The model that stack overflows is here (mxnet). My get_network below should work with this model. Hopefully you can reproduce.

The script is the basic one from here with these parameters/changes:

def get_network(name, batch_size):
    input_shape = (batch_size, 3, 112, 112)
    output_shape = (batch_size, 1000)
    prefix,epoch = "../../arcface/model", 0
    sym, arg_params, aux_params = mx.model.load_checkpoint(prefix, epoch)
    dtype='float32'
    mod, params = relay.frontend.from_mxnet(sym, shape={'data': input_shape}, dtype=dtype, arg_params=arg_params, aux_params=aux_params)

    return mod, params, input_shape, output_shape

tuning_option = {
        'log_filename': log_file,
        'tuner': 'xgb',
        'n_trial': 8000,
        'early_stopping': 600,
        'measure_option': autotvm.measure_option(
            builder=autotvm.LocalBuilder(n_parallel=18, timeout=25, build_func=cc.create_shared),
            #runner=autotvm.LocalRunner(number=5, repeat=2, timeout=5, min_repeat_ms=100),
            runner=autotvm.RPCRunner(
                '1080ti',  # change the device key to your key
                '10.1.30.5', 9190,
                n_parallel=1,
                number=20, repeat=3, timeout=4, min_repeat_ms=150)
        ),
    }

haichen · January 13, 2020, 7:12pm

@jmorrill I didn’t get the stack overflow error. I tried both llvm and cuda target, but neither got the error. Probably it’s because I’m using linux environment. I don’t have a windows working environment. Would you mind debug into this a little bit and check which pass runs into stack overflow?

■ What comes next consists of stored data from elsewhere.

S -6.58 11.196 8.389
S -2.852 11.274 8.374
S -6.645 3.871 8.643
S -2.8 3.996 8.596
Sc -6.67 1.227 8.73
Sc -2.75 1.351 8.742
Sc 0.897 1.502 8.665
Sc 4.668 1.557 8.67
Sn 2.688 4.506 9.446
S -2.838 7.65 9.941
Zn -0.917 3.641 10
Sn -4.687 3.706 9.981
S -6.596 7.554 10.034
Zn -8.524 3.568 10.124
S 1.014 7.523 10.108
S 2.786 1.986 10.23
Sn -10.338 9.356 10.177
Zn -6.643 9.92 10.292
S -4.711 1.343 10.445
S -0.935 1.342 10.381
S 6.48 1.282 10.397
Zn 0.99 9.856 10.373
Sn -2.803 10.047 10.423
Sc -0.926 7.52 11.651
Sc -4.726 7.678 11.665
S -12.144 10.211 11.7
S -8.484 10.156 11.682
S -0.871 10.186 11.801
S -4.783 10.271 11.755
S -0.938 4.946 11.929
S -8.525 5.028 11.911
Sc -8.268 7.641 11.863
S -4.714 5.033 11.978
S 2.801 5.173 12.147
S -2.844 7.449 13.519
S -6.503 7.431 13.613
S -2.816 2.211 13.772
S 0.943 2.182 13.799
Sc -6.684 4.773 13.785
Sc -2.77 4.819 13.77
Sc 0.976 4.792 13.783
S -6.569 10.946 14.985
S -10.329 11.032 15.039
S -2.861 11.025 15.001
Ga -4.712 2.541 15.075
Ga -0.934 2.49 15.095
Ga -2.887 8.8 15.347
S -4.717 4.785 15.428
S -0.934 4.762 15.498
Ga -6.575 8.738 15.486
Sc -8.413 11.033 16.703
Sc -4.72 11.063 16.741
S -4.68 8.398 16.754
S -0.93 1.191 16.945
S -2.469 3.961 18.451
S -6.593 11.095 18.573

Ga in place of one S atom (Ga9S47Sc16Sn4Zn4, charge -3), loosely relaxed in r2SCAN:
80
Lattice="-7.5024 0 10.1468 7.501 0 10.1615 -7.5017 12.4183 -0.0073" pbc="T T T"
S -0.972 1.213 0.41
Sc -4.717 7.557 1.638
S -6.568 7.479 3.424
S -2.753 7.458 3.413
S -2.83 2.164 3.62
S 0.959 2.151 3.635
Sc -2.827 4.788 3.566
S -6.572 10.938 4.832
Ga -4.717 2.5 4.939
Ga -0.944 2.518 4.912
S -0.934 4.764 5.249
S -4.681 4.736 5.332
Ga -6.573 8.711 5.308
Ga -2.781 8.753 5.271
S -8.442 8.399 6.621
S -4.669 8.388 6.575
S -0.94 8.418 6.645
Sc -8.386 11.047 6.592
Sc -4.759 11.034 6.567
S -0.958 1.183 6.744
S -4.729 1.136 6.789
S 2.855 1.143 6.796
S -6.927 3.337 8.03
S 0.707 3.93 8.211
S -2.627 4.02 8.272
S -2.838 11.101 8.421
S -6.55 11.18 8.419
S -10.324 11.262 8.398
Sc -2.795 1.596 8.645
Sc 0.89 1.492 8.653
Sc -6.518 1.103 8.983
Sc 4.589 1.205 8.994
Sn -4.873 4.294 9.406
Sn 2.907 4.334 9.351
Zn -8.443 3.464 9.879
Si 0.281 1.62 3.873
Si 8.387 2.366 3.887
Si 5.404 3.102 3.898
Si 2.438 3.847 3.901
Si 10.533 4.574 3.919
Si 7.541 5.341 3.922
Si 4.569 6.079 3.901
Si 1.578 6.806 3.906
Si 9.677 7.555 3.906
Si 6.684 8.312 3.857
Si 3.696 9.022 3.859
Si 0.708 9.76 3.873
C 6.258 0.151 5.782
C 3.275 0.889 5.776
C 0.276 1.626 5.767
C 8.386 2.363 5.789
C 5.399 3.105 5.798
C 2.429 3.859 5.786
C 10.536 4.582 5.807
C 7.539 5.335 5.81
C 4.566 6.08 5.795
C 1.575 6.817 5.803
C 9.677 7.556 5.8
C 6.681 8.297 5.77
C 3.698 9.023 5.774
C 0.715 9.769 5.783
C 8.819 10.494 5.755
Si 1.57 0.417 6.391
Si 9.668 1.123 6.383
Si 6.675 1.873 6.413
Si 3.682 2.611 6.403
Si 0.73 3.342 6.385
Si 8.819 4.095 6.397
Si 5.827 4.832 6.418
Si 2.862 5.585 6.405
Si -0.138 6.319 6.401
Si 7.964 7.065 6.411
Si 4.98 7.802 6.411
Si 1.994 8.546 6.418
Si 10.109 9.283 6.407
Si 7.112 10.013 6.399
Si 4.123 10.747 6.406
C 1.614 0.605 8.305
C 9.658 1.114 8.275
C 6.638 1.881 8.312
C 3.498 2.566 8.313
C 0.852 3.226 8.298
C 8.839 4.089 8.277
C 5.805 4.805 8.314
C 2.868 5.597 8.296
C -0.131 6.299 8.285
C 7.971 7.057 8.311
C 4.98 7.796 8.31
C 1.986 8.581 8.326
C 10.136 9.305 8.309
C 7.111 10.008 8.3
C 4.123 10.745 8.316
C 1.989 2.13 8.431
Si 10.112 2.82 8.844
Si -0.093 -0.031 8.941
Si 7.945 0.643 8.928
Si 4.901 1.386 8.949
Si 7.112 3.595 8.926
Si 1.183 5.079 8.87
Si 9.26 5.815 8.914
Si 6.247 6.549 8.938
Si 0.292 8.043 8.941
Si 8.411 8.8 8.934
Si 5.406 9.512 8.947
Si 4.072 4.305 8.955
Si 3.274 7.323 8.951
Si 2.409 10.333 8.964
C 10.045 2.849 10.711
C 7.975 0.641 10.828
C 7.12 3.604 10.828
C 1.15 5.145 10.752
C 9.261 5.815 10.824
C 6.265 6.55 10.839
C 8.412 8.792 10.833
C -0.104 -0.08 10.856
C 4.964 1.378 10.855
C 4.129 4.327 10.874
C 3.273 7.286 10.861
C 0.277 8.038 10.858
C 5.407 9.495 10.857
C 2.417 10.259 10.888
Si 0.643 3.418 11.029
C 1.937 2.173 11.338
Si 9.698 1.14 11.427
Si 6.692 1.877 11.448
Si 8.835 4.084 11.403
Si 7.979 7.062 11.424
Si 5.854 4.827 11.478
Si 2.848 5.556 11.485
Si -0.138 6.31 11.455
Si 4.982 7.759 11.496
Si 1.983 8.507 11.495
Si 10.116 9.293 11.475
Si 7.116 10.006 11.459
Si 4.138 10.734 11.489
Si 1.581 0.365 11.598
Si 3.734 2.615 11.559
C 1.231 2.849 12.614
C 9.755 1.159 13.316
C 6.732 1.874 13.322
C 8.925 4.042 13.334
C 8.005 7.056 13.293
C 5.927 4.818 13.398
C 2.84 5.484 13.41
C -0.111 6.245 13.424
C 4.979 7.708 13.423
C 1.983 8.453 13.385
C 10.133 9.301 13.393
C 7.132 10.002 13.35
C 4.164 10.696 13.386
C 3.807 2.593 13.474
C 1.629 0.322 13.604
Si 0.407 1.744 13.827
Si 2.316 3.699 13.824
Si 8.447 2.334 13.926
Si 10.623 4.496 13.933
Si 7.661 5.341 13.914
Si 6.288 0.151 13.971
Si 9.664 7.593 13.959
Si 6.705 8.26 13.979
Si 3.699 8.964 13.95
Si 8.829 10.542 13.951
Si 3.381 0.859 14.081
Si 5.504 3.113 14.052
Si 4.571 5.944 14.063
Si 1.599 6.708 14.088
Si 0.739 9.686 14.126
C 0.694 3.346 14.914
O 7.963 5.429 15.526
H 6.725 8.244 15.46
O 8.456 2.189 15.565
O 3.496 8.914 15.573
O 8.604 10.74 15.586
N 6.356 0.407 15.711
O 3.695 0.954 15.701
O 4.554 5.642 15.697
N 9.505 7.754 15.669
N 5.472 3.095 15.807
N 1.652 6.748 15.863
N 0.747 9.366 15.861
H 0.573 3.401 15.993
Si 7.978 0.756 16.213
Si 5.122 1.459 16.346
Si 2.153 8.389 16.318
Si 9.001 6.291 16.425
O 10.392 5.395 16.596
Si -0.621 8.735 16.729
Si 5.038 4.483 16.76
Si 0.627 6.207 17.177
O 6.13 5.189 17.731
O 0.004 7.609 17.728
O 7.969 0.88 17.788
O 3.927 3.906 17.831
O 8.276 6.705 17.771
O 2.601 8.341 17.84
O 9.76 9.644 17.853
O 4.97 1.516 17.959
Si 6.902 6.35 18.545
O 1.144 5.6 18.607
O 6.017 7.701 18.67
O 0.302 0.609 18.813
Si 4.017 2.575 18.775
O 2.543 1.943 18.95
Si 10.021 10.445 19.235
Si 7.642 0.39 19.292
O 6.043 10.351 19.316
Si 2.49 8.812 19.372
O 2.089 10.376 19.356
Si 1.744 0.699 19.561
Si 5.567 8.842 19.736
O 9.018 -0.25 19.804
O 7.437 5.817 19.96
Si 0.684 6.34 20.035
O 3.977 8.748 19.984
O 7.423 1.738 20.148
O 10.144 6.202 20.122
O 1.446 7.794 20.092
O 4.618 2.829 20.239
O -0.366 9.781 20.568
Si 8.808 5.519 20.775
O 8.929 3.893 20.878
O 6.258 8.451 21.134
O 1.436 0.832 21.158
Si 7.922 2.71 21.36
O 1.191 5.622 21.399
Si 5.125 2.623 21.759
Si 0.216 10.656 21.833
O 6.55 3.385 21.918
O 5.428 1.074 22.149
O 8.578 6.144 22.235
O 7.591 10.437 22.169
O 8.658 1.84 22.512
Si 6.606 9.21 22.504
O 10.528 0.043 22.765
O 3.984 3.126 22.769
O 1.262 9.892 22.805
Si 8.976 0.329 23.01
Si 1.291 5.777 23.004
O 5.294 9.803 23.229
O 2.343 6.924 23.439
Si 5.271 0.232 23.525
Si 7.725 6.617 23.503
O 7.331 8.17 23.46
O 1.828 4.375 23.57
O 6.394 5.71 23.671
O -0.102 6.132 23.734
O 3.711 0.226 23.869
Si 3.184 3.665 24.054
Si 2.03 10.357 24.163
O 8.631 0.015 24.579
O 4.583 7.322 24.699
O 6.137 0.856 24.766
O 4.199 4.683 24.796
Si 5.293 5.867 24.834
O 8.63 6.547 24.82
Si 2.985 7.526 24.788
O 2.567 9.061 24.941
O 1.495 0.135 25.123
O 2.646 2.533 25.078
Si 10.12 6.059 25.095
O -0.066 2.165 25.205
O 8.255 2.374 25.346
Si 7.594 0.868 25.507
O 9.971 4.477 25.462
Si 1.411 1.657 25.676
Si 9.721 2.919 25.814
O 2.516 6.705 26.118
O -0.294 7.154 26.121
O 6.13 5.875 26.212
H 0.779 4.701 26.615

jmorrill · January 13, 2020, 8:47pm

Thank you so much for looking into this. Seeing as you determined it to be a platform difference (and probably not a code error), I tried this hack in relay_integration.py:

threading.stack_size(1024 * 1024 * 3)
build_thread.start()
threading.stack_size(0) # Zero is platform default?
build_thread.join()

This seems to fix my issue! Any suggestions on something better? Would make it a PR if so.

Thanks again for your help!!

haichen · January 13, 2020, 9:55pm

Thanks for debugging into this. Could you elaborate this a bit more? So you manually change the stack size before starting the thread. But why do you change the stack size back to 0 before join?

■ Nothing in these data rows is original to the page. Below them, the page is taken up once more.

O 12.414 3.046 6.203
O 9.927 7.225 6.167
In 9.151 12.379 6.17
In 3.524 4.005 6.275
O 1.661 5.079 6.294
Ga 0.814 1.904 6.675
Ga 7.005 2.124 6.65
In 9.11 5.093 6.686
O 3.927 6.181 6.653
Zn 6.582 9.068 6.86
Zn 10.553 2.436 6.958
Ga 9.587 8.936 6.962
O 10.038 10.769 6.967
O 2.593 2.118 7.095
In 12.632 5.029 7.062
O 7.595 0.377 7.203
O 5.312 1.718 7.243
In 2.163 7.097 7.433
O 7.904 3.45 7.496
Ga 2.498 10.694 7.475
In 5.468 12.42 7.482
O 6.103 7.19 7.621
O 3.354 9.023 7.602
O 3.307 12.317 7.738
O 10.835 4.391 7.862
O 0.13 6.907 7.854
In 11.949 10.963 7.854
O 5.872 10.465 7.979
O 4.567 4.148 8.13
O 8.246 9.027 8.221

jmorrill · January 13, 2020, 10:20pm

But why do you change the stack size back to 0 before join

I could be wrong, but the threading.stack_size(...) seems to be a be a global function/value…in which case it may be rude to change this value globally.

If I’m reading the docs correctly, “0” means “use some default”.

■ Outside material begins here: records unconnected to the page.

Relaxed structures from a DFT study of one NH3 molecule in amorphous SiO2

They can include metastable forms, forms that only their symmetry keeps from distorting, and reference structures, such as a clean host or a free molecule. Many lattices were held, and may come from another functional. Learned potentials proposed many of the starting structures, and made any amorphous part.

A cell of the film with one added NH3 (3 H, 1 N, 72 O and 36 Si atoms), relaxed in r2SCAN+rVV10:
112
Lattice="11.7281 0.0129 -0.0083 0.0129 11.4017 0.174 -0.0083 0.174 11.5722" pbc="T T T"
Si 3.417 1.854 0.19
Si 11.483 8.781 0.235
O 2.474 0.545 0.252
O 3.668 5.285 0.348
Si 2.364 10.324 0.272
Si 5.269 5.379 0.485
O 0.792 9.977 0.512
O 8.821 6.442 0.84
O 7.843 11.135 0.926
O 11.381 3.298 1.032
O 3.19 9.489 1.405
O 5.839 9.435 1.524
O 3.823 2.466 1.647
O 10.866 8.062 1.565
Si 9.372 7.496 1.939
Si 7.327 9.96 1.911
O 8.35 8.733 2.034
O 5.492 5.606 2.074
Si 4.479 9.848 2.315
Si 0.066 3.676 2.546
O 4.386 11.436 2.479
Si 4.501 1.534 2.79
O 1.597 3.262 2.808
O 11.635 5.27 2.927
O 6.084 1.786 3.035
O 8.699 1.357 3.327
O 9.477 6.692 3.343
O 7.161 10.667 3.361
O 10.809 2.843 3.48
Si 4.931 5.542 3.601
Si 7.224 0.794 3.667
O 3.846 4.361 3.783
O 4.493 9.306 3.822
Si 2.709 3.239 3.986
O 3.544 1.831 4.072
Si 10.784 6.045 4.069
Si 9.407 2.552 4.168
O 8.313 3.754 4.171
O 4.184 6.84 4.18
O 6.259 5.391 4.5
H 0.731 10.256 4.795
O 11.477 7.286 4.866
Si 4.126 8.238 4.975
Si 7.282 4.423 5.238
O 7.005 0.77 5.26
O 10.451 4.969 5.253
O 1.857 3.345 5.35
H 1.892 11.25 5.402
O 2.641 8.573 5.492
O 9.726 2.101 5.682
N 1.144 10.603 5.661
O 6.396 3.265 5.936
O 9.574 8.806 5.978
H 0.431 11.143 6.153
Si 10.869 7.861 6.274
O 5.127 8.321 6.254
O 8.121 5.215 6.377
Si 6.633 1.765 6.471
Si 9.71 5.24 6.691
Si 2.07 3.73 6.896
O 2.256 5.337 6.922
Si 1.905 9.012 6.89
O 9.368 11.137 6.874
Si 9.351 1.293 7.032
O 5.278 1.232 7.117
O 0.328 8.594 7.052
O 7.185 9.586 7.14
Si 8.798 9.658 7.118
O 10.234 6.674 7.177
O 7.873 1.75 7.52
O 3.364 2.991 7.476
Si 5.808 8.853 7.626
O 0.815 3.256 7.785
O 10.06 4.162 7.825
O 2.394 10.284 7.801
O 2.642 7.796 7.871
O 10.495 1.617 8.12
Si 4.374 2 8.213
Si 2.234 6.295 8.23
Si 11.098 3.089 8.443
O 4.888 9.887 8.485
O 6.171 7.625 8.643
O 9.309 9.15 8.574
O 0.714 6.292 8.804
O 3.606 0.786 8.955
Si 3.484 10.568 8.955
O 5.364 2.919 9.128
O 3.1 5.499 9.379
O 11.193 3.232 10.039
O 7.928 6.121 9.979
O 8.531 11.21 10.042
Si 6.851 7.343 10.088
Si 8.897 9.623 10.057
Si 0.295 6.419 10.347
O 10.463 6.163 10.441
O 2.942 10.054 10.398
Si 5.923 2.744 10.646
O 7.633 8.714 10.552
O 7.359 2.034 10.697
Si 2.669 4.852 10.817
O 2.762 3.22 10.86
O 0.594 7.891 10.932
O 10.167 9.471 11.024
Si 8.356 0.843 11.116
Si 9.059 5.743 11.073
O 4.898 1.637 11.249
O 1.174 5.341 11.181
O 5.803 6.841 11.222
Si 10.352 3.095 11.415
O 5.914 4.169 11.447
O 9.123 4.167 11.417
O 9.736 1.596 11.539

A cell of the film with one added NH3 (3 H, 1 N, 72 O and 36 Si atoms), relaxed in r2SCAN+rVV10:
112
Lattice="11.7281 0.0129 -0.0083 0.0129 11.4017 0.174 -0.0083 0.174 11.5722" pbc="T T T"
Si 3.385 1.826 0.242
Si 11.458 8.77 0.223
O 2.453 0.513 0.289
Si 2.36 10.296 0.268
O 3.638 5.277 0.411
Si 5.244 5.379 0.52
O 0.801 9.927 0.535
O 8.754 6.388 0.858
O 7.841 11.136 0.948
O 11.359 3.282 1.039
O 3.228 9.462 1.367
O 10.861 7.926 1.481
O 5.864 9.435 1.566
O 3.839 2.446 1.679
Si 9.357 7.456 1.921
Si 7.361 9.953 1.941
O 8.339 8.691 2.018
O 5.478 5.634 2.106
Si 4.484 9.84 2.316
H 10.994 0.112 2.542
Si 0.074 3.674 2.542
O 4.38 11.423 2.493
Si 4.512 1.514 2.824
O 1.606 3.246 2.783
O 11.665 5.272 2.911
N 10.773 10.569 3.017
O 6.096 1.76 3.052
H 11.652 10.087 3.205
O 8.709 1.388 3.345
O 9.485 6.673 3.337
O 7.214 10.658 3.398
O 10.819 2.859 3.493
Si 4.918 5.556 3.636
Si 7.249 0.792 3.69
O 3.833 4.374 3.795
O 4.454 9.297 3.824
H 10.287 10.656 3.908
Si 2.709 3.231 3.975
Si 10.813 6.059 4.045
O 3.566 1.842 4.1
Si 9.418 2.582 4.188
O 8.33 3.79 4.183
O 4.153 6.84 4.241
O 6.253 5.411 4.53
O 11.505 7.323 4.811
Si 4.109 8.259 4.998
O 10.502 4.994 5.245
O 7.033 0.793 5.284
O 1.826 3.353 5.321
Si 7.306 4.46 5.258
O 2.633 8.629 5.57
O 9.73 2.133 5.703
O 6.434 3.298 5.969
O 9.613 8.855 5.978
Si 10.921 7.918 6.216
O 5.113 8.337 6.274
O 8.173 5.267 6.372
Si 6.664 1.792 6.492
Si 9.767 5.285 6.68
Si 2.07 3.686 6.868
O 2.261 5.298 6.939
O 9.348 11.162 6.897
Si 9.365 1.315 7.05
O 0.404 8.676 6.962
O 5.32 1.236 7.141
O 10.319 6.724 7.139
Si 2.013 8.808 7.054
O 7.201 9.569 7.147
Si 8.816 9.673 7.133
O 3.395 2.983 7.411
O 7.895 1.786 7.548
Si 5.814 8.864 7.638
O 0.845 3.22 7.796
O 10.12 4.211 7.819
O 2.386 10.216 7.755
O 2.695 7.658 8.002
O 10.49 1.644 8.151
Si 4.376 2.004 8.197
Si 2.229 6.148 8.305
Si 11.118 3.106 8.45
O 4.876 9.903 8.479
O 9.32 9.158 8.589
O 6.144 7.633 8.66
O 0.701 6.21 8.833
O 3.558 0.796 8.899
Si 3.461 10.582 8.925
O 5.327 2.926 9.149
O 3.076 5.366 9.447
O 11.211 3.261 10.046
O 7.891 6.099 9.981
O 8.477 11.205 10.046
Si 6.828 7.332 10.103
Si 8.88 9.628 10.07
Si 0.257 6.417 10.367
O 2.907 10.07 10.364
O 10.425 6.17 10.461
O 7.629 8.694 10.557
O 7.319 2.026 10.733
Si 5.885 2.738 10.668
O 0.554 7.927 10.839
Si 2.617 4.818 10.919
O 2.668 3.195 10.97
Relaxed structures: GeScSbSe4

In GeScSbSe4, every Sb atom was replaced by Ga or In. Each began in the structure of GeScSbSe4, and the atoms and the lattice relaxed within its symmetry.

GeScGaSe4 (I-4m2), unstable to distortion according to a learned potential, relaxed in PBEsol (VASP):
{"group": "I-4m2", "cell": {"a": 5.37, "c": 10.681}, "sites": [["Ga", "2b", 0, 0, 0.5], ["Ge", "2a", 0, 0, 0], ["Sc", "2d", 0, 0.5, 0.75], ["Se", "4e", 0, 0, 0.2536], ["Se", "4f", 0, 0.5, 0.0008]]}

GeScGaSe4 (I-4m2), held on the lattice of GeScSbSe4, relaxed in PBEsol (VASP):
{"group": "I-4m2", "cell": {"a": 5.551, "c": 11.017}, "sites": [["Ga", "2b", 0, 0, 0.5], ["Ge", "2a", 0, 0, 0], ["Sc", "2d", 0, 0.5, 0.75], ["Se", "4e", 0, 0, 0.2561], ["Se", "4f", 0, 0.5, 0.5068]]}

Return the thread stack size used when creating new threads. The optional size argument specifies the stack size to be used for subsequently created threads, and must be 0 (use platform or configured default) or a positive integer value of at least 32,768 (32 KiB). If size is not specified, 0 is used.

Maybe a more robust change would be this…in case someone changed it previously?

old_stack_size = threading.stack_size(1024 * 1024 * 3)
build_thread.start()
threading.stack_size(old_stack_size)
build_thread.join()

In my test, old_stack_size returns as 0.

haichen · January 14, 2020, 6:29pm

Yes, that looks good to me. Could you send a PR to fix this?

Also I’d suggest you move line that changes back to old stack size after the thread is joined.